→ **Task description**
Find the line with "Mg -2.145 -2.111 8.366" in the entries below, then reproduce it and every line after it down to and including the line with "O -6.271 2.127 14.512", exactly.

Dataset entries:
*** Begin section ***

Relaxed structures from a DFT study of La on Mg's site in MgO (Fm-3m)

They can include metastable forms and reference structures, such as a clean host or a free molecule. Learned potentials proposed many of the starting structures, and made any amorphous part.

A periodic cell (LaMg38O39, charge +1), relaxed in r2SCAN:
78
Lattice="-6.306 4.204 6.306 -6.306 -6.306 4.204 6.306 4.204 6.306" pbc="T T T"
O -2.094 -2.091 2.087
Mg -2.179 0.001 2.173
O 0.001 0.002 2.287
Mg -4.123 -4.131 4.196
O -4.189 -2.082 4.192
Mg -2.096 -2.091 4.2
Mg -4.208 -0.001 4.213
O -2.116 0.006 4.221
O -4.21 2.113 4.211
Mg -2.092 2.101 4.209
O 0.001 2.118 4.219
Mg 2.093 2.1 4.208
Mg 0.001 0.011 4.262
O -4.211 -4.219 6.289
O -6.305 -2.093 6.306
Mg -4.207 -2.103 6.289
O -2.115 -2.112 6.281
Mg -6.305 -0.059 6.314
O -4.188 -0.024 6.309
Mg -2.097 -0.014 6.301
O 0.001 0.002 6.294
O -6.304 1.916 6.302
Mg -4.126 2.025 6.305
O -2.078 2.084 6.308
Mg 0.001 2.105 6.296
O 2.08 2.084 6.308
La -6.304 4.195 6.306
O 4.01 4.2 6.3
Mg -6.306 -4.133 6.374
Mg -2.18 -2.109 8.329
Mg 0.001 0.072 8.333
O -8.383 -2.109 8.387
Mg -6.305 -2.098 8.408
O -4.227 -2.111 8.387
Mg -8.397 -0.009 8.404
O -6.304 -0.02 8.421
Mg -4.211 -0.011 8.404
O -2.093 -0.016 8.416
O -4.21 2.111 8.393
Mg -2.092 2.107 8.403
O 0.001 2.12 8.386
Mg 2.094 2.109 8.403
O -2.078 4.207 8.42
Mg 0.001 4.197 8.4
O 2.081 4.209 8.42
Mg -6.305 2.029 8.471
Mg -4.125 4.204 8.478
Mg 0.001 6.233 10.433
O -10.315 -2.104 10.504
Mg -8.34 -2.103 10.505
O -6.305 -2.104 10.506
Mg -4.272 -2.104 10.506
O -8.384 0.015 10.499
Mg -6.306 -0.006 10.511
O -4.226 0.014 10.5
Mg -2.179 0.073 10.502
O 0 0.185 10.503
O -6.305 2.096 10.512
Mg -4.207 2.113 10.506
O -2.116 2.12 10.498
Mg 0 2.161 10.494
O -4.189 4.21 10.527
Mg -2.096 4.2 10.518
O 0.001 4.193 10.501
O -2.094 6.314 10.517
Mg -6.304 2.088 12.545
Mg -8.397 -0.004 12.598
O -6.304 -0.019 12.589
Mg -4.212 -0.002 12.6
O -2.094 -0.014 12.595
O -4.188 2.093 12.586
Mg -2.096 2.101 12.595
Mg -4.207 4.19 12.607
O -2.116 4.181 12.615
Mg -2.178 6.23 12.611
O -6.305 2.097 14.519
Mg -4.124 2.097 14.635
O -4.211 4.191 14.722

A periodic cell (LaMg79O80, charge +1), relaxed in r2SCAN:
160
Lattice="-4.204 8.408 8.408 -8.408 8.408 -4.204 -4.204 -8.408 8.408" pbc="T T T"
La -8.407 8.404 -4.2
O -4.204 4.204 -2.102
O -6.313 6.312 -2.109
Mg -8.408 6.227 -2.025
O -8.41 8.408 -1.922
O -4.23 2.119 -0.003
Mg -2.18 2.181 0
Mg -8.41 4.188 0.018
O -6.312 4.208 -0.001
Mg -4.222 4.22 -0.002
Mg -10.515 6.303 0.017
O -8.411 6.288 0.025
Mg -6.306 6.302 0.016
Mg -10.515 10.513 0.017
Mg -8.413 8.408 0.065
Mg -6.306 0 2.102
O -4.229 0 2.116
O -10.518 2.095 2.109
Mg -8.392 2.105 2.102
O -6.306 2.104 2.102
Mg -4.221 2.105 2.102
O -2.095 2.095 2.094
Mg -10.506 4.221 2.099
O -8.409 4.199 2.108
Mg -6.306 4.204 2.102
O -4.203 4.199 2.096
O -10.51 6.31 2.107
Mg -8.409 6.299 2.11
O -6.306 6.303 2.102
Mg -10.521 8.408 2.109
O -8.413 8.408 2.109
Mg -6.306 8.408 2.102
O -10.51 10.506 2.107
Mg -8.409 10.516 2.11
Mg -10.506 12.595 2.1
Mg -2.18 -0.001 2.178
O -2.102 -4.204 4.204
Mg -6.298 -2.109 4.204
O -4.203 -2.099 4.198
O -10.33 -0.001 4.205
Mg -8.343 -0.001 4.209
O -6.299 0 4.209
Mg -4.221 0 4.219
O -2.123 0 4.228
O -8.382 2.119 4.207
Mg -6.298 2.108 4.205
O -4.203 2.098 4.198
Mg -10.432 2.181 4.204
O -10.493 4.23 4.205
Mg -8.39 4.219 4.206
O -6.3 4.208 4.205
Mg -4.202 4.188 4.186
O -2.102 4.204 4.204
Mg -10.505 6.315 4.205
O -8.402 6.309 4.205
Mg -6.306 6.302 4.187
O -4.201 6.288 4.179
O -10.514 8.408 4.199
Mg -8.423 8.408 4.187
O -6.32 8.408 4.179
Mg -10.505 10.501 4.205
O -8.402 10.506 4.205
O -10.492 12.586 4.205
Mg -4.203 6.227 6.229
Mg -6.382 8.407 6.228
Mg -6.309 -4.187 6.302
O -4.203 -4.178 6.288
Mg -8.391 -2.105 6.311
O -6.301 -2.098 6.306
Mg -4.203 -2.093 6.301
O -8.385 0 6.326
Mg -6.299 0 6.316
O -4.209 0 6.31
O -10.518 2.095 6.298
Mg -8.391 2.105 6.311
O -6.301 2.098 6.306
Mg -4.203 2.093 6.301
O -12.614 4.229 6.324
Mg -10.508 4.221 6.31
O -8.408 4.204 6.306
Mg -6.308 4.187 6.302
O -4.203 4.178 6.288
Mg -12.613 6.315 6.311
O -10.516 6.31 6.306
Mg -8.425 6.303 6.301
O -6.299 6.312 6.313
O -12.608 8.408 6.302
Mg -10.517 8.408 6.295
O -8.432 8.408 6.285
Mg -12.613 10.501 6.311
O -10.515 10.506 6.306
Mg -8.425 10.513 6.301
O -12.613 12.586 6.324
Mg -10.508 12.595 6.31
Mg -10.435 -0.001 6.384
Mg -12.613 2.18 6.384
O -4.205 -6.12 8.407
O -6.324 -4.178 8.407
Mg -4.204 -4.133 8.408
O -8.414 -2.099 8.407
Mg -6.311 -2.093 8.407
O -4.204 -2.087 8.408
O -10.496 0 8.433
Mg -8.393 -0.001 8.424
O -6.302 0 8.412
Mg -4.204 0.001 8.408
O -12.615 2.119 8.434
Mg -10.51 2.105 8.424
O -8.414 2.098 8.406
Mg -6.311 2.093 8.407
O -4.204 2.088 8.408
Mg -4.204 4.135 8.408
Mg -12.614 4.219 8.426
O -10.516 4.199 8.407
Mg -8.426 4.188 8.406
O -6.324 4.178 8.407
O -4.204 6.122 8.408
Mg -6.383 6.227 8.408
O -12.613 6.309 8.414
Mg -10.518 6.299 8.407
O -8.433 6.288 8.405
O -14.694 8.408 8.384
Mg -12.595 8.408 8.393
O -10.517 8.408 8.403
Mg -8.474 8.408 8.403
O -6.487 8.407 8.406
O -12.614 10.506 8.414
Mg -10.518 10.516 8.407
Mg -14.635 8.407 10.434
Mg -6.31 -4.187 10.512
Mg -8.408 -2.109 10.502
O -6.306 -2.098 10.505
O -8.403 0 10.502
Mg -6.296 0 10.503
O -10.51 2.104 10.51
Mg -8.408 2.108 10.502
O -6.306 2.098 10.505
O -12.613 4.208 10.516
Mg -10.51 4.203 10.51
O -8.407 4.208 10.504
Mg -6.31 4.187 10.512
O -14.721 6.312 10.517
Mg -12.596 6.302 10.51
O -10.51 6.303 10.51
Mg -8.425 6.303 10.51
O -6.299 6.312 10.503
O -12.587 8.408 10.496
Mg -8.403 0 12.546
Mg -6.301 -2.105 12.595
Mg -10.51 2.105 12.596
O -8.405 2.119 12.586
Mg -6.301 2.105 12.595
Mg -12.594 4.188 12.614
O -10.504 4.199 12.613
Mg -8.406 4.219 12.594
Mg -14.637 6.227 12.613
O -12.587 6.288 12.615
O -8.406 -0.001 14.532
Mg -8.408 2.181 14.636
O -10.503 2.095 14.722

A periodic cell (LaMg38O39, charge +1), relaxed in HSE06:
78
Lattice="-6.306 4.204 6.306 -6.306 -6.306 4.204 6.306 4.204 6.306" pbc="T T T"
O -2.095 -2.094 2.089
Mg -2.176 0.002 2.169
O 0.001 0.001 2.272
Mg -4.127 -4.134 4.196
O -4.187 -2.086 4.191
Mg -2.095 -2.09 4.204
Mg -4.208 -0.006 4.214
O -2.117 0.007 4.218
O -4.208 2.108 4.209
Mg -2.092 2.101 4.209
O 0.001 2.12 4.216
Mg 2.094 2.102 4.209
Mg 0.001 0.01 4.252
O -4.209 -4.214 6.291
O -6.305 -2.093 6.307
Mg -4.209 -2.1 6.288
O -2.117 -2.113 6.283
Mg -6.305 -0.054 6.314
O -4.187 -0.02 6.31
Mg -2.095 -0.016 6.298
O 0.001 0.004 6.291
O -6.305 1.926 6.304
Mg -4.128 2.029 6.305
O -2.081 2.081 6.308
Mg 0.001 2.106 6.293
O 2.083 2.081 6.308
La -6.304 4.197 6.305
Mg -2.044 4.202 6.302
O 4.03 4.202 6.301
Mg -6.305 -4.135 6.372
Mg -2.177 -2.108 8.332
Mg 0.001 0.069 8.332
O -8.387 -2.11 8.385
Mg -6.305 -2.095 8.41
O -4.223 -2.11 8.385
Mg -8.398 -0.012 8.405
O -6.305 -0.017 8.424
Mg -4.212 -0.011 8.405
O -2.095 -0.011 8.412
O -4.209 2.11 8.395
Mg -2.092 2.11 8.402
O 0.001 2.116 8.384
Mg 2.094 2.109 8.402
O -2.081 4.209 8.422
Mg 0.001 4.193 8.398
O 2.083 4.208 8.422
Mg -6.305 2.03 8.474
Mg -4.128 4.206 8.475
Mg 0.001 6.234 10.436
O -10.334 -2.104 10.505
O -6.305 -2.104 10.506
Mg -4.259 -2.104 10.506
O -8.386 0.017 10.499
Mg -6.304 -0.008 10.514
O -4.223 0.017 10.499
Mg -2.177 0.071 10.502
O 0 0.175 10.503
O -6.305 2.093 10.515
Mg -4.209 2.114 10.509
O -2.117 2.119 10.497
Mg 0.001 2.154 10.493
O -4.187 4.211 10.524
Mg -2.095 4.199 10.52
O 0.001 4.192 10.5
O -2.095 6.313 10.515
Mg -8.398 -0.003 12.598
O -6.305 -0.022 12.592
Mg -4.212 -0.004 12.598
O -2.095 -0.011 12.597
Mg -6.305 2.088 12.554
O -4.187 2.091 12.59
Mg -2.095 2.104 12.594
Mg -4.209 4.188 12.604
O -2.117 4.184 12.616
Mg -2.176 6.233 12.611
O -6.305 2.096 14.533
Mg -4.127 2.095 14.638
O -4.209 4.192 14.718

A periodic cell (LaMg38O39, net moment 1 μB), relaxed in HSE06:
78
Lattice="-6.306 4.204 6.306 -6.306 -6.306 4.204 6.306 4.204 6.306" pbc="T T T"
O -2.116 -2.118 2.093
Mg -2.175 -0.007 2.172
O -0.097 -0.094 2.331
La -6.276 -6.277 4.229
Mg -4.161 -4.169 4.222
O -4.196 -2.095 4.197
Mg -2.104 -2.1 4.206
Mg -4.214 -0.007 4.214
O -2.138 0 4.236
O -4.208 2.09 4.189
Mg -2.088 2.097 4.2
O 0.007 2.114 4.205
Mg 2.104 2.11 4.215
Mg -0.011 0.001 4.263
O -3.965 4.107 6.205
Mg -6.278 -4.169 6.336
O -4.151 -4.16 6.35
O -6.296 -2.1 6.297
Mg -4.193 -2.098 6.301
O -2.1 -2.104 6.29
Mg -6.303 -0.059 6.318
O -4.187 -0.029 6.31
Mg -2.097 -0.018 6.304
O 0.008 0.011 6.287
O -6.271 1.899 6.339
Mg -4.124 2.031 6.297
O -2.06 2.065 6.302
Mg 0.008 2.105 6.29
O 2.089 2.084 6.305
Mg -2.031 4.191 6.289
Mg -0.006 0.072 8.336
O -8.365 -2.111 8.362
Mg -6.298 -2.103 8.397
O -4.22 -2.098 8.402
Mg -2.145 -2.111 8.366
Mg -8.406 -0.015 8.407
O -6.308 -0.026 8.431
Mg -4.213 -0.008 8.406
O -2.115 -0.008 8.396
O -4.208 2.115 8.396
Mg -2.098 2.116 8.398
O 0.002 2.139 8.364
Mg 2.093 2.1 8.405
Mg -4.161 4.234 8.441
O -2.088 4.213 8.413
Mg -0.002 4.203 8.402
O 2.075 4.203 8.428
Mg -6.313 2.032 8.476
O -0.097 0.232 10.408
O -6.302 -2.102 10.502
Mg -4.261 -2.097 10.512
O -2.303 -2.073 10.541
O -8.394 0.006 10.505
Mg -6.308 -0.007 10.517
O -4.231 0.026 10.503
Mg -2.174 0.075 10.495
O -6.308 2.072 10.534
Mg -4.212 2.123 10.502
O -2.136 2.143 10.494
Mg -0.009 2.166 10.482
O -4.199 4.217 10.517
Mg -2.108 4.209 10.513
O -0.006 4.197 10.501
O -2.09 6.308 10.523
Mg -0.002 6.263 10.471
Mg -8.392 0.005 12.609
O -6.306 -0.023 12.599
Mg -4.21 -0.005 12.599
O -2.091 -0.009 12.599
Mg -6.297 2.09 12.558
O -4.177 2.094 12.582
Mg -2.088 2.099 12.587
Mg -4.201 4.193 12.605
O -2.114 4.187 12.613
Mg -2.142 6.261 12.611
O -6.271 2.127 14.512
Mg -4.124 2.088 14.639
O -4.208 4.192 14.72

A periodic cell (LaMg38O39, charge +1), relaxed in DD-RSH-CAM:
78
Lattice="-6.306 4.204 6.306 -6.306 -6.306 4.204 6.306 4.204 6.306" pbc="T T T"
O -2.096 -2.094 2.091
Mg -2.183 0.003 2.176
O 0.001 0.002 2.275
Mg -4.12 -4.128 4.195
O -4.184 -2.086 4.191
Mg -2.094 -2.089 4.207
Mg -4.209 -0.009 4.214
O -2.12 0.007 4.217
Mg 0.001 0.011 4.247
O -4.208 2.106 4.209
Mg -2.09 2.101 4.21
O 0.001 2.123 4.215
Mg 2.092 2.102 4.21
O -4.209 -4.212 6.291
O -6.305 -2.089 6.31
Mg -4.21 -2.097 6.287
O -2.12 -2.113 6.284
Mg -6.305 -0.05 6.315
O -4.184 -0.02 6.311
Mg -2.094 -0.017 6.295
O 0.001 0.007 6.286
O -6.305 1.922 6.305
Mg -4.121 2.023 6.306
O -2.08 2.079 6.308
Mg 0.001 2.108 6.29
O 2.082 2.079 6.308
La -6.304 4.197 6.305
Mg -2.048 4.202 6.302
Mg -6.305 -4.126 6.378
Mg -2.184 -2.109 8.326
Mg 0.001 0.075 8.324
O -8.386 -2.11 8.383
Mg -6.305 -2.092 8.411
O -4.224 -2.109 8.383
Mg -8.396 -0.013 8.405
O -6.305 -0.017 8.427
Mg -4.214 -0.012 8.405
O -2.096 -0.011 8.41
O -4.208 2.11 8.397
Mg -2.09 2.111 8.402
O 0.001 2.115 8.38
Mg 2.092 2.11 8.402
O -2.08 4.209 8.424
Mg 0.001 4.19 8.396
O 2.082 4.208 8.424
Mg -6.305 2.024 8.483
Mg -4.121 4.208 8.482
Mg 0.001 6.225 10.43
O -10.331 -2.104 10.505
O -6.305 -2.104 10.506
Mg -4.256 -2.104 10.506
O -2.278 -2.105 10.505
O -8.385 0.019 10.499
Mg -6.304 -0.01 10.517
O -4.224 0.019 10.499
Mg -2.184 0.077 10.501
O 0 0.179 10.502
O -6.305 2.091 10.52
Mg -4.21 2.115 10.512
O -2.119 2.119 10.497
Mg 0.001 2.15 10.492
O -4.184 4.211 10.524
Mg -2.095 4.197 10.521
O 0.001 4.188 10.498
O -2.096 6.311 10.515
Mg -8.397 -0.003 12.597
O -6.305 -0.025 12.593
Mg -4.213 -0.004 12.596
O -2.095 -0.009 12.598
Mg -6.305 2.087 12.558
O -4.184 2.091 12.59
Mg -2.095 2.107 12.593
Mg -4.21 4.187 12.601
O -2.12 4.184 12.617
Mg -2.183 6.227 12.612
O -6.305 2.095 14.53
Mg -4.12 2.094 14.632
O -4.208 4.192 14.716

A periodic cell (LaMg38O39, net moment 1 μB), relaxed in DD-RSH-CAM:
78
Lattice="-6.306 4.204 6.306 -6.306 -6.306 4.204 6.306 4.204 6.306" pbc="T T T"
O -2.119 -2.12 2.098
Mg -2.172 -0.009 2.166
O -0.097 -0.093 2.339
La -6.276 -6.283 4.228
Mg -4.156 -4.163 4.224
O -4.194 -2.097 4.197
Mg -2.104 -2.099 4.207
Mg -4.213 -0.008 4.213
O -2.138 0 4.231
O -4.202 2.087 4.185
Mg -2.087 2.097 4.198
O 0.008 2.119 4.204
Mg 2.105 2.111 4.217
Mg -0.01 0.002 4.262
O -3.955 4.109 6.205
Mg -6.275 -4.161 6.342
O -6.297 -2.096 6.301
Mg -4.194 -2.093 6.299
O -2.103 -2.106 6.289
Mg -6.303 -0.054 6.318
O -4.186 -0.026 6.308
Mg -2.1 -0.018 6.3
O 0.006 0.013 6.285
O -6.274 1.893 6.338
Mg -4.131 2.034 6.295
O -2.065 2.066 6.299
Mg 0.004 2.103 6.288
O 2.086 2.082 6.304
Mg -2.031 4.192 6.29
O -4.15 -4.159 6.351
Mg -0.009 0.065 8.336
O -8.369 -2.109 8.364
Mg -6.301 -2.098 8.399
O -4.221 -2.097 8.399
Mg -2.151 -2.104 8.359
Mg -8.408 -0.012 8.408
O -6.31 -0.025 8.435
Mg -4.214 -0.003 8.404
O -2.12 -0.003 8.391
O -4.206 2.121 8.398
Mg -2.1 2.116 8.396
O 0 2.132 8.362
Mg 2.094 2.1 8.404
Mg -4.155 4.235 8.449
O -2.088 4.212 8.416
Mg 0 4.196 8.401
O 2.076 4.2 8.428
Mg -6.315 2.035 8.474
O -0.098 0.241 10.407
O -6.301 -2.103 10.502
Mg -4.256 -2.098 10.512
O -2.31 -2.075 10.538
O -8.396 0.008 10.508
Mg -6.308 -0.007 10.518
O -4.23 0.027 10.503
Mg -2.172 0.07 10.492
O -6.308 2.072 10.535
Mg -4.21 2.12 10.504
O -2.135 2.139 10.494
Mg -0.008 2.166 10.483
O -4.196 4.217 10.52
Mg -2.106 4.205 10.516
O -0.006 4.194 10.498
O -2.086 6.311 10.526
Mg 0.006 6.256 10.464
Mg -8.388 0.004 12.61
O -6.302 -0.029 12.598
Mg -4.203 -0.008 12.599
O -2.083 -0.006 12.6
Mg -6.296 2.088 12.562
O -4.174 2.092 12.582
Mg -2.089 2.1 12.589
Mg -4.204 4.191 12.61
O -2.117 4.186 12.614
Mg -2.15 6.254 12.617
O -6.273 2.125 14.506
Mg -4.129 2.087 14.64
O -4.208 4.195 14.726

*** End section ***

→ **Response to this exercise**
Mg -2.145 -2.111 8.366
Mg -8.406 -0.015 8.407
O -6.308 -0.026 8.431
Mg -4.213 -0.008 8.406
O -2.115 -0.008 8.396
O -4.208 2.115 8.396
Mg -2.098 2.116 8.398
O 0.002 2.139 8.364
Mg 2.093 2.1 8.405
Mg -4.161 4.234 8.441
O -2.088 4.213 8.413
Mg -0.002 4.203 8.402
O 2.075 4.203 8.428
Mg -6.313 2.032 8.476
O -0.097 0.232 10.408
O -6.302 -2.102 10.502
Mg -4.261 -2.097 10.512
O -2.303 -2.073 10.541
O -8.394 0.006 10.505
Mg -6.308 -0.007 10.517
O -4.231 0.026 10.503
Mg -2.174 0.075 10.495
O -6.308 2.072 10.534
Mg -4.212 2.123 10.502
O -2.136 2.143 10.494
Mg -0.009 2.166 10.482
O -4.199 4.217 10.517
Mg -2.108 4.209 10.513
O -0.006 4.197 10.501
O -2.09 6.308 10.523
Mg -0.002 6.263 10.471
Mg -8.392 0.005 12.609
O -6.306 -0.023 12.599
Mg -4.21 -0.005 12.599
O -2.091 -0.009 12.599
Mg -6.297 2.09 12.558
O -4.177 2.094 12.582
Mg -2.088 2.099 12.587
Mg -4.201 4.193 12.605
O -2.114 4.187 12.613
Mg -2.142 6.261 12.611
O -6.271 2.127 14.512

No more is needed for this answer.